Regex Golf, xkcd, and Peter Norvig

← Back to Stories (view on slashdot.org)

Regex Golf, xkcd, and Peter Norvig

Posted by samzenpus on Sunday January 12, 2014 @08:20AM from the problem-to-solve dept.

mikejuk writes "A recent xkcd strip has started some deep academic thinking. When AI expert Peter Norvig gets involved you know the algorithms are going to fly. Code Golf is a reasonably well known sport of trying to write an algorithm in the shortest possible code. Regex Golf is similar, but in general the aim is to create a regular expression that accepts the strings in one list and rejects the strings in a second list. This started Peter Norvig, the well-known computer scientist and director of research at Google, thinking about the problem.

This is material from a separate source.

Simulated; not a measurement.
{"formula": "VBrF", "space_group": "C2/m", "property": "relaxed structure and formation energy", "method": {"name": "r²SCAN+U+rVV10 (U = 1 eV on V)", "program": "dft", "known_error": "On oxides and halides with a U in our tests, it missed measured formation enthalpies by 0.03 eV per atom and volumes by 2% on average; but in 131 F-rich crystals, r²SCAN+rVV10, mostly without a U, made every volume smaller than the measured one, by 6% on average. Its competing phases and elements may have used any of our builds. Put on one zero, their energies agreed within 0.13 meV per atom in nine of ten, but about one magnetic run in fifty ended in another state."}, "notes": ["A learned potential took the relaxation's first steps, and DFT finished it. No distortion of lower symmetry was looked for, except any that an order of spins or orbitals brings, so the crystal may be unstable against one.", "The hull is built from a list of measured and predicted phases of these elements, in the same method. Most of those were relaxed by a learned potential and then loosely by DFT, which in a few left the potential's cell as it was.", "The energies of the metals with a U, and of O₂, F₂ and Cl₂, each have a shift that is fitted to measured formation enthalpies.", "In our tests on fluorides of Cr and Co, the method favoured the metal's higher valence by about 0.2 eV per metal atom, which bears on the energy above the hull.", "A label such as V1 counts that element's sites, in the structure's order.", "The formation energy is relative to V's fitted energy, solid Br₂ and F₂'s fitted energy.", "Our list of phases has no other structure of this formula, so none was compared.", "Its gap is called direct or indirect in the zone of the magnetic cell, which is 4 times as large as the crystal's primitive cell and folds its bands.", "In our tests on five chlorides and bromides, the gap in r²SCAN with a U was up to 1.5 eV too narrow. We have tested no fluoride, whose gap may be several eV too narrow.", "r²SCAN+U+rVV10 can choose the wrong magnetic order, or give one to a crystal that really has none."], "caution": "Some of these results are doubtful; see the notes after them.", "structure": {"cell": {"a": 11.802, "b": 3.463, "c": 5.789, "beta": 100.6}, "sites": [["V", "2a", 0, 0, 0], ["V", "2d", 0, 0.5, 0.5], ["Br", "4i", 0.1498, 0, 0.7129], ["F", "4i", 0.4324, 0, 0.8068]], "relaxed_in": "r²SCAN+U+rVV10 (U = 1 eV on V)", "before_relaxation": {"source": "a calculated one from the Alexandria database", "space_group": "C2/m", "cell": {"a": 12.879, "b": 3.562, "c": 6.035, "beta": 97.56}, "sites": [["V", "2a", 0, 0, 0], ["V", "2d", 0, 0.5, 0.5], ["Br", "4i", 0.1354, 0, 0.6965], ["F", "4i", 0.4398, 0, 0.8127]]}}, "values": {"formation_energy_eV_per_atom": -2.02, "energy_above_hull_meV_per_atom": 82, "band_gap_eV": 2.91, "gap_is_direct": false, "least_direct_gap_eV": 2.93, "density_g_per_cm3": 4.28, "volume_Å3_per_atom": 19.38, "magnetic_order": "antiferromagnetic", "kind_of_order_is_decided_in_this_method": true, "net_moment_μB_per_formula_unit": 0.0, "dimensions_of_bonding": 2, "is_polar": false, "nearest_neighbours_Å": {"V–F": 2.08, "V–Br": 2.62}, "neighbours": {"V1": "4 F at 2.13 Å and 2 Br at 2.64 Å [VF₄Br₂ octahedron, angles 72 to 108°]", "V2": "2 F at 2.08 Å (180° apart) and 4 Br at 2.62 Å [VF₂Br₄ octahedron, angles 83 to 97°]", "Br": "3 V (2 at 2.62 and 1 at 2.64 Å)", "F": "3 V (1 at 2.08 and 2 at 2.13 Å)"}, "shortest_distances_of_other_pairs_Å": {"V–V": 3.37}, "lowest_mixture_of_other_formulas": [{"formula": "VBr2", "space_group": "P-3m1", "share_of_atoms": 0.5, "formation_energy_eV_per_atom": -1.209, "structure_is_from": "the Materials Project"}, {"formula": "VF2", "space_group": "P4_2/mnm", "share_of_atoms": 0.5, "formation_energy_eV_per_atom": -2.994, "structure_is_from": "the Materials Project"}], "energy_above_that_mixture_meV_per_atom": 82}, "notes_on_the_results": {"notes": ["Through its 2 Br and 4 F, V1 shares edges with 6 V. Through its 4 Br and 2 F, V2 shares edges with 6 V.", "The strongest bonds, judged by their lengths, form layers, and the shortest contact between those is Br–F at 3.28 Å.", "In its magnetic order, a distortion shifts atoms by up to 0.03 Å, which is averaged out in the structure that is given.", "Occupations of the d shells' natural orbitals, out of 1 for each spin, with U = 1 eV on V: V1, majority 0.99 × 3, 0.15, 0.10 and minority 0.12, 0.09, 0.03 × 3; V2, majority 0.99 × 2, 0.97, 0.18, 0.13 and minority 0.14, 0.11, 0.05, 0.04 × 2."]}, "run_times": {"relaxation_and_ground_state": ["The learned potential PET-OMat, first guess at the structure, which DFT may not use (6 atoms): 8 s on 4 vCPUs (Intel Xeon).", "r²SCAN+U+rVV10 single point, 15 runs: from 5 s (6 atoms, 60 k-points, light settings) to 11 s (12 atoms, 36 k-points, spin-polarised, light settings) on 4 vCPUs (Intel Xeon), summing to 2.0 min.", "r²SCAN+U+rVV10 single point, 7 runs (spin-polarised, light settings): from 4 s (12 atoms, 64 k-points) to 17 s (24 atoms, 18 k-points) on 16 vCPUs, summing to 60 s.", "r²SCAN+U+rVV10 relaxation, 7 runs (spin-polarised): from 9 s (6 atoms, 80 k-points, 2 steps) to 56 s (24 atoms, 96 k-points, 2 steps) on 16 vCPUs (Intel Xeon), summing to 2.8 min.", "r²SCAN+U+rVV10 single point with band energies, 2 runs (24 atoms, 96 k-points, spin-polarised): 35 s (bands at 30 k-points) and 94 s (bands at 112 k-points) on 16 vCPUs (Intel Xeon).", "Together these used 1.7 vCPU-hours."]}}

Is it possible to write a program that would create a regular expression to solve the xkcd problem? The result is an NP hard problem that needs AI-like techniques to get an approximate answer. To find out more, read the complete description, including Python code, on Peter Norvig's blog. It ends with this challenge: 'I hope you found this interesting, and perhaps you can find ways to improve my algorithm, or more interesting lists to apply it to. I found it was fun to play with, and I hope this page gives you an idea of how to address problems like this.'"

5 of 172 comments (clear)

Min score:

Reason:

Sort:

Re:FWIW, the Regex Golf game by Garridan · 2014-01-12 09:09 · Score: 3, Informative

Or, if you want to try your hand at meta regex golf there's a place for that, too.
Re:RegExps by Anonymous Coward · 2014-01-12 09:25 · Score: 2, Informative

If regular expressions are a programming language, then they are not a very powerful one. The languages they recognize are the so-called regular languages, which are the least expressive category in the Chomsky hierarchy of languages (note the difference between the language of regular expressions and the languages recognized by regular expressions). See the Wikipedia articles on regular languages and the Chomsky hierarchy for details.
This problem has been studied for decades by DogPhilosopher · 2014-01-12 09:34 · Score: 5, Informative

There's a field called Grammar Induction, and the problem of learning regular languages, aka regular inference, can be considered a subfield. People have been working on this since the '50s. Applications include learning DTDs for XML/wrapper induction, and all kinds of problems in bioinformatics and natural language processing.
There's a strong link with the graph coloring problem, see
http://www.cs.ru.nl/~sicco/papers/alt12.pdf
In this field, the focus is generally on learning FSAs, but these can easily be transformed into regexps. There's work on learning regexps directly, see
http://www.informatik.uni-trier.de/~fernau/papers/Fer05c.pdf
Enjoy.
Re:ioccc 2013 US president matching code by hankwang · 2014-01-12 10:16 · Score: 4, Informative

It takes the first four bytes of the president's name, converts them to int; then applies four modulo operations (%4796 %275 %4). How the author figured out that those four operations would do the job, who knows? Maybe brute-forced the parameter space.

--
Avantslash: low-bandwidth mobile slashdot.
Re:Unless Pyhon has changed recently. by bunratty · 2014-01-12 10:37 · Score: 3, Informative

Python is very similar to Perl, and also has most of the characteristics that make Lisp a good language to program AI algorithms.

--
What a fool believes, he sees, no wise man has the power to reason away.